Love, come into the world, can only win the victory and remain love by freely suffering what the world inflicts. Love has come to bear in his own person the consequences of sin, so that the world might be freed from sin. But love would cease to be love if it fought back in the way the world fights. And this means that love, in the world as it is, must follow the way of the cross.
And so, too, must those who follow Jesus. If we have made the choice to follow Jesus and not the powers of the world, then we are choosing to follow in his path of rejection and suffering and death. But we do so in faith that by sharing in Christ’s sufferings we will also share in his resurrection. Or, to put it another way, it is by dying to ourselves that Christ will come alive in us, so that in the end we can say with St Paul, “it is no longer I who live, but Christ in me”. This is the pattern that is marked on every Christian life, the truth that every person lives who has made the choice to follow Jesus. The way of the cross, which is none other than the way of life and peace.
This marks the whole of our lives. In Baptism we are adopted in Christ as children of God. That means that all of what we are is taken up in Christ and offered to the Father. And because we are in Christ, who is the Father’s beloved Son, we too are recognised by the Father as his beloved children.
This means that there is no part of our lives that is not Christ’s. We are his, claimed by him as his own, washed by him in the waters of baptism, buried with him in death and raised in him to new and eternal life. That is our identity as Christians. Death and resurrection is the pattern of the life of Christ, and the pattern of our own lives in him.

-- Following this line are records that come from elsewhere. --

# ML estimates for known or invented materials

When Rh(001) on NiSi(111) (MnP structure) is calculated with ML-r2SCAN+rVV10 (remark: this method failed a lab check), the W_sep is 4.79 J/m2.
We ran ML-r2SCAN+rVV10 on Cu(111) on Zr-ended CaZrO3(010) (orthorhombic perovskite type) (remark: this method failed a lab check) and found that its W_sep is 1.18 J/m2.
When Os(0001) on LaAlO3(10−10) (rhombohedral perovskite type) is calculated with ML-r2SCAN+rVV10 (remark: this method failed a lab check), the W_sep is 1.12 J/m2.
We ran ML-r2SCAN+rVV10 on Nb(110) on MgF2(100) (rutile type) (remark: this method failed a lab check) and found that its W_sep is 0.68 J/m2.
When Cu(001) on V2C(110) (ζ-Fe2N type) is calculated with ML-r2SCAN+rVV10 (remark: this method failed a lab check), the W_sep is 3.55 J/m2.
We ran ML-r2SCAN+rVV10 on K(110) on Hf-ended SrHfO3(010) (orthorhombic perovskite structure) (remark: this method failed a lab check) and found that its W_sep is 0.71 J/m2.
We ran ML-r2SCAN+rVV10 on Pt(001) on N-ended Ta2N(11−21) (ε-Fe2N structure) (remark: this method failed a lab check) and found that its W_sep is 3.49 J/m2.
We ran ML-r2SCAN+rVV10 on Al3Sc(111) on NiSi(111) (MnP type) (remark: this method failed a lab check) and found that its W_sep is 2.74 J/m2.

Approximate values from a learned model (not simulated directly)

ML palladium diselenide in contact with vanadium diselenide
functional: ML-r²SCAN+rVV10
work per unit area to rigidly separate the interface: 0.29 J m-2

Hg4YTe5 in I4/mmm
functional: ML-r2SCAN
ωp: 2.95 eV

rhodium in P63/mmc, dilute Ta dopant
functional: ML-r2SCAN
ΔH_sol (elemental solute reference): -2.23 eV

Cs4HBrF2 in P2/m
functional: ML-r²SCAN+rVV10
electron effective mass m*: 0.75 m0

K3(O2)I in P4/mmm
functional: ML-HSEsol
predicted band gap: 2.91 eV

NbPtAl2 in P4/mmm
functional: ML-r2SCAN
predicted band gap: 0.00 eV

Mn2AuN in P63/mmc, (0001) surface
functional: ML-r2SCAN
ΔE_S* (r2SCAN): -2.00 eV

HfRhY in P-62c, (0001) surface
functional: ML-r2SCAN
surface formation energy: 1.46 J m-2

CuInCr4As8 in F-43m, Cu and In on each other's sites, charge: 0
functional: ML-r2SCAN
antisite pair formation energy (nearby sites): 0.35 eV

amorphous P36Sn35Zn29 oxide
functional: ML-r2SCAN
remark: a learned potential made the glass
static k value: 9.9

lanthanum dicarbide/gallium nitride (0001)
functional: ML-r²SCAN with HSE06 band edges
remark: this method failed a lab check
n-type SBH: 0.40 eV

Si34H31NO2 in P1
functional: ML-r²SCAN+rVV10
predicted band gap: 1.91 eV

Cr2HfO8 in Pmn21
functional: ML-r2SCAN
static εr: 11.3

In0.5625Al0.125Ga0.3125As/In0.8125Al0.1875As0.3125P0.6875 on AlP0.375Sb0.625(110)
functional: ML-HSE06 + SOC
remark: this method failed a lab check
valence band step from the second layer to the first layer: 0.31 eV

Ni5PdBe4Zn3(010) surface in Cmmm
functional: ML-RPBE
nitrogen adsorption energy calculated with the RPBE functional: 1.53 eV

TiSn3Ge4O16 in P21/c
functional: ML-r²SCAN+rVV10
E_f: -2.08 eV/atom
# Surrogate-model predictions for possibly hypothetical materials (not first-principles results)

Within ML-DFT-r2SCAN, Rb3Ca3IO8 in Cm is found to have a hole effective mass of 5.2 mₑ.
a platinum(001) coating on berlinite-structured aluminum phosphate (10−12) was studied in ML-r2SCAN+rVV10 with HSE06 band edges, where its n-type Schottky barrier equals 3.66 eV.
Within ML-r2SCAN+U, Co4Ni6GeMo3O21 in C2/m (at 300 K) is found to have a lattice thermal conductivity without isotope scattering of 7.4 W/m-K.
Within ML-r2SCAN+U, Mg3MnO2(RhO3)2 in C2/m (at 300 K) is found to have a lattice thermal conductivity without isotope scattering of 35 W/m-K.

A fitted model's guesses for real and hypothetical materials (not simulated directly)

## BaLa<sub>2</sub>ZnSe<sub>5</sub> [Pnma]
ML-r²SCAN+rVV10 results
pressure coefficient of the band gap dE_g/dP: -42 meV/GPa

## SnSi2Se6 [C2/c]
ML-DFT (r2SCAN) results
pressure coefficient of the band gap dE_g/dP: 0 meV/GPa

## Sc<sub>16</sub>CrGe<sub>15</sub>O<sub>56</sub> [R-3m]
ML-DFT (r2SCAN) results
pressure coefficient of the band gap dE_g/dP: 4 meV/GPa

## Ca<sub>8</sub>Se<sub>7</sub>O<sub>29</sub> [Ima2]
ML-DFT (r2SCAN) results
pressure coefficient of the band gap dE_g/dP: 25 meV/GPa

## SrAg<sub>2</sub>SnTeS<sub>3</sub> [P1]
ML-r²SCAN+rVV10 results
pressure coefficient of the band gap dE_g/dP: -50 meV/GPa

## FrNa3Li12Ge4O16 [I4/m]
ML-DFT (r2SCAN) results
pressure coefficient of the band gap dE_g/dP: 61 meV/GPa

## Dy<sub>2</sub>Se<sub>2</sub>S [Immm]
ML-r²SCAN+rVV10 results
remark: 4f levels left out
pressure coefficient of the band gap dE_g/dP: -73 meV/GPa

## HgMnO<sub>2</sub> [R-3m]
ML-r²SCAN+U results
pressure coefficient of the band gap dE_g/dP: 1 meV/GPa

## C<sub>11</sub>H<sub>9</sub>ClN<sub>2</sub>O<sub>2</sub> [P-1]
ML-r²SCAN+rVV10 results
pressure coefficient of the band gap dE_g/dP: -91 meV/GPa

## Sr<sub>6</sub>ScGa(LaO<sub>3</sub>)<sub>6</sub> [R-3]
ML-DFT (r2SCAN) results
pressure coefficient of the band gap dE_g/dP: 13 meV/GPa

## Nd<sub>2</sub>CdO<sub>4</sub> [C2/m]
ML-DFT (r2SCAN) results
remark: 4f levels left out
pressure coefficient of the band gap dE_g/dP: 20 meV/GPa

## KTeOF<sub>5</sub> [P4/nmm]
ML-DFT (r2SCAN) results
pressure coefficient of the band gap dE_g/dP: -1 meV/GPa

## K<sub>2</sub>TeI<sub>6</sub> [I4<sub>1</sub>/amd]
ML-r²SCAN+rVV10 results
pressure coefficient of the band gap dE_g/dP: -119 meV/GPa

## Sr<sub>2</sub>Sn<sub>3</sub>O<sub>8</sub> [C2/m]
ML-DFT (r2SCAN) results
pressure coefficient of the band gap dE_g/dP: 46 meV/GPa

## GdZnSbO [P4/nmm]
ML-DFT (r2SCAN) results
pressure coefficient of the band gap dE_g/dP: 10 meV/GPa

## Bi<sub>2</sub>Se<sub>2</sub>S [Cmcm]
ML-DFT (r2SCAN) results
pressure coefficient of the band gap dE_g/dP: -64 meV/GPa

## LaTlAsPS7 [C2]
ML-r²SCAN+rVV10 results
pressure coefficient of the band gap dE_g/dP: -103 meV/GPa

## Na2Ta4O11 [R-3c]
ML-DFT (r2SCAN) results
pressure coefficient of the band gap dE_g/dP: 18 meV/GPa

## Zn<sub>2</sub>GeS<sub>4</sub> [Pmn2<sub>1</sub>]
ML-r²SCAN+rVV10 results
pressure coefficient of the band gap dE_g/dP: 50 meV/GPa

## Cs<sub>2</sub>NaLaBr<sub>6</sub> [Fm-3m]
ML-r²SCAN+rVV10 results
pressure coefficient of the band gap dE_g/dP: 45 meV/GPa

## NaVTeO6 [P-31c]
ML-DFT (r2SCAN) results
pressure coefficient of the band gap dE_g/dP: -1 meV/GPa

## ZrBaTe<sub>6</sub> [C2/m]
ML-r²SCAN+rVV10 results
pressure coefficient of the band gap dE_g/dP: -111 meV/GPa

## As<sub>2</sub>S<sub>3</sub> [Amm2]
ML-r²SCAN+rVV10 results
pressure coefficient of the band gap dE_g/dP: -149 meV/GPa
Neural-network predictions

ML-r2SCAN predicts that Ba<sub>2</sub>Pt<sub>2</sub>Cu (Immm, no. 71) has a plasma frequency of 3.6 eV.
ML-r2SCAN predicts that Cu<sub>2</sub>AgAu (Cm, no. 8) has a plasma frequency of 8.0 eV.
ML-r2SCAN predicts that CaMg5Pd6 (P2/m) has a plasma frequency of 5.9 eV.
ML-r2SCAN predicts that MgIn<sub>3</sub>Ag<sub>3</sub>As<sub>4</sub>Pd (P3m1, no. 156) has a plasma frequency of 3.1 eV.
ML-r2SCAN+rVV10 gives La<sub>2</sub>Er<sub>2</sub>Sn<sub>4</sub>Rh<sub>2</sub>Au (P1, no. 1) a plasma frequency of 2.3 eV.
ML-r2SCAN predicts that Ag<sub>3</sub>Sn<sub>6</sub>Sb<sub>18</sub>PdRh<sub>4</sub> (P6<sub>3</sub>mc, no. 186) has a plasma frequency of 2.0 eV.
ML-r2SCAN predicts that CoFe3N4 (P-43m) has a plasma frequency of 2.4 eV.
ML-r2SCAN gives Ca<sub>5</sub>HfZn<sub>2</sub> (Immm, no. 71) a plasma frequency of 2.5 eV.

# Machine-learning estimates (not calculations)

ML-DFT-r2SCAN run on TaIr deposited on F-terminated diamond(100) finished: interfacial energy = -1.30 J m-2
ML-DFT-r2SCAN run on ScSb deposited on Si(100), with N segregated at the interface finished: interfacial energy = 0.66 J m-2
ML-DFT-r2SCAN run on YRh₅ deposited on Si(110), with Hf segregated at the interface finished: interfacial energy = -2.92 J m-2
ML-DFT-r2SCAN run on CoAs on 6H-SiC(000-1) finished: interfacial energy = 1.61 J m-2
ML-DFT-r2SCAN run on ZrMo₂ deposited on ZnTe(001) finished: interfacial energy = 0.57 J m-2
ML-DFT-r2SCAN run on Ni3Sb on Si(111), with segregated As finished: interfacial energy = -0.34 J m-2
ML-DFT-r2SCAN run on GdSi deposited on Cd₂SeTe(110) finished: interfacial energy = -0.50 J m-2
ML-DFT-r2SCAN run on CaSi deposited on 4H-SiC(0001̄) finished: interfacial energy = 1.82 J m-2
ML-DFT-r2SCAN run on Dy deposited on GaSb(100) finished: interfacial energy = -2.71 J m-2
ML-DFT-r2SCAN run on Y₃Au₂ deposited on Si(100), with Ga segregated at the interface finished: interfacial energy = -0.37 J m-2
ML-DFT-r2SCAN run on WNi4 on N-terminated diamond(001) finished: interfacial energy = 3.46 J m-2
ML-DFT-r2SCAN run on Ni₂B deposited on GaSb(110) finished: interfacial energy = 0.98 J m-2
ML-DFT-r2SCAN run on YCu₅ deposited on Ge(100) finished: interfacial energy = 0.20 J m-2
ML-DFT-r2SCAN run on TiGa₃ deposited on InP(110) finished: interfacial energy = 0.96 J m-2
ML-DFT-r2SCAN run on Y2Al3 on SiGe(001) finished: interfacial energy = -0.02 J m-2
ML-DFT-r2SCAN run on MoPt₂Si₃ deposited on AlN(0001) finished: interfacial energy = 1.74 J m-2
ML-DFT-r2SCAN run on PdSi deposited on 6H-SiC(0001̄) finished: interfacial energy = 1.62 J m-2
ML-DFT-r2SCAN run on TiGa₃ deposited on c-BN(001) finished: interfacial energy = 3.49 J m-2
ML-DFT-r2SCAN run on Ru deposited on SiGe(100) finished: interfacial energy = 0.20 J m-2
ML-DFT-r2SCAN run on ScCo deposited on Si(111), with P segregated at the interface finished: interfacial energy = -0.45 J m-2
ML-DFT-r2SCAN run on CuAl₂ deposited on 3C-SiC(100) finished: interfacial energy = 1.92 J m-2
ML-DFT-r2SCAN run on WC on ZnSe(001) finished: interfacial energy = 2.60 J m-2
ML-DFT-r2SCAN run on Pt₃Ga deposited on AlGaN₂(0001̄) finished: interfacial energy = 1.32 J m-2
ML-DFT-r2SCAN run on Ta₅B₆ deposited on InP(110) finished: interfacial energy = 1.62 J m-2
ML-DFT-r2SCAN run on ZrCr2 on AlGaN2(000-1) finished: interfacial energy = -0.26 J m-2
ML-DFT-r2SCAN run on Au5Sn on AlN(000-1) finished: interfacial energy = 1.33 J m-2
ML-DFT-r2SCAN run on YCu₅ deposited on InP(100) finished: interfacial energy = -0.13 J m-2
ML-DFT-r2SCAN run on Ti3Ga on 6H-SiC(000-1) finished: interfacial energy = 0.29 J m-2
ML-DFT-r2SCAN run on Ho deposited on AlGaAs₂(001) finished: interfacial energy = -3.04 J m-2
ML-DFT-r2SCAN run on MgY deposited on AlGaAs₂(110) finished: interfacial energy = -1.62 J m-2
ML-DFT-r2SCAN run on Hf3Si2 on AlGaSb2(110) finished: interfacial energy = 1.00 J m-2
ML-DFT-r2SCAN run on Fe₃Ge deposited on 3C-SiC(100) finished: interfacial energy = 2.73 J m-2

So in all things, great and small, we are called to follow Jesus, and not Caesar – or his modern equivalent. We don’t have temples to the Emperor any more but there is plenty of worship of created things. We are led to assume that anything we can do, we may do. The power of the world wants to be taken for the ultimate reality, with all its political structures and markets and the forces that drive out the weak and poor. So to follow Jesus is still the way of the cross, still the path of dangerous resistance to the way the world wags.
For some of our brothers and sisters in Christ in the Middle East at the moment, that can quite literally be a choice between their loyalty to Jesus Christ, and staying alive. For us the choice may not seem so stark. But the way of Jesus, the way of love and self-giving, is something that should permeate all our daily lives and decisions.
For example, in how we notice and care for the poor and the marginalized. In standing for justice against oppressors and bullies. In being kind to others, especially when that’s an effort. In how we use our money. In our personal relationships, in how we seek the other’s good and deny ourselves. If we have authority because of our role at work or in our family, let us remember that authority in Christ is to serve, and never to exalt ourselves against someone else.
Seen from that perspective, every day is full of choices, small but significant, to follow the way of the cross. We can go one way and seek self-exaltation and our own satisfaction whatever the cost to others. Or we can go the way of Jesus, the way of love and self-giving. That is the way of the cross, even in little things, because it always costs us something, always involves self-emptying. But dying to ourselves is what enables Christ to come alive in us. To die to ourselves and live to Christ is to choose what is ultimately true about the world. And that way alone is the way of life and peace.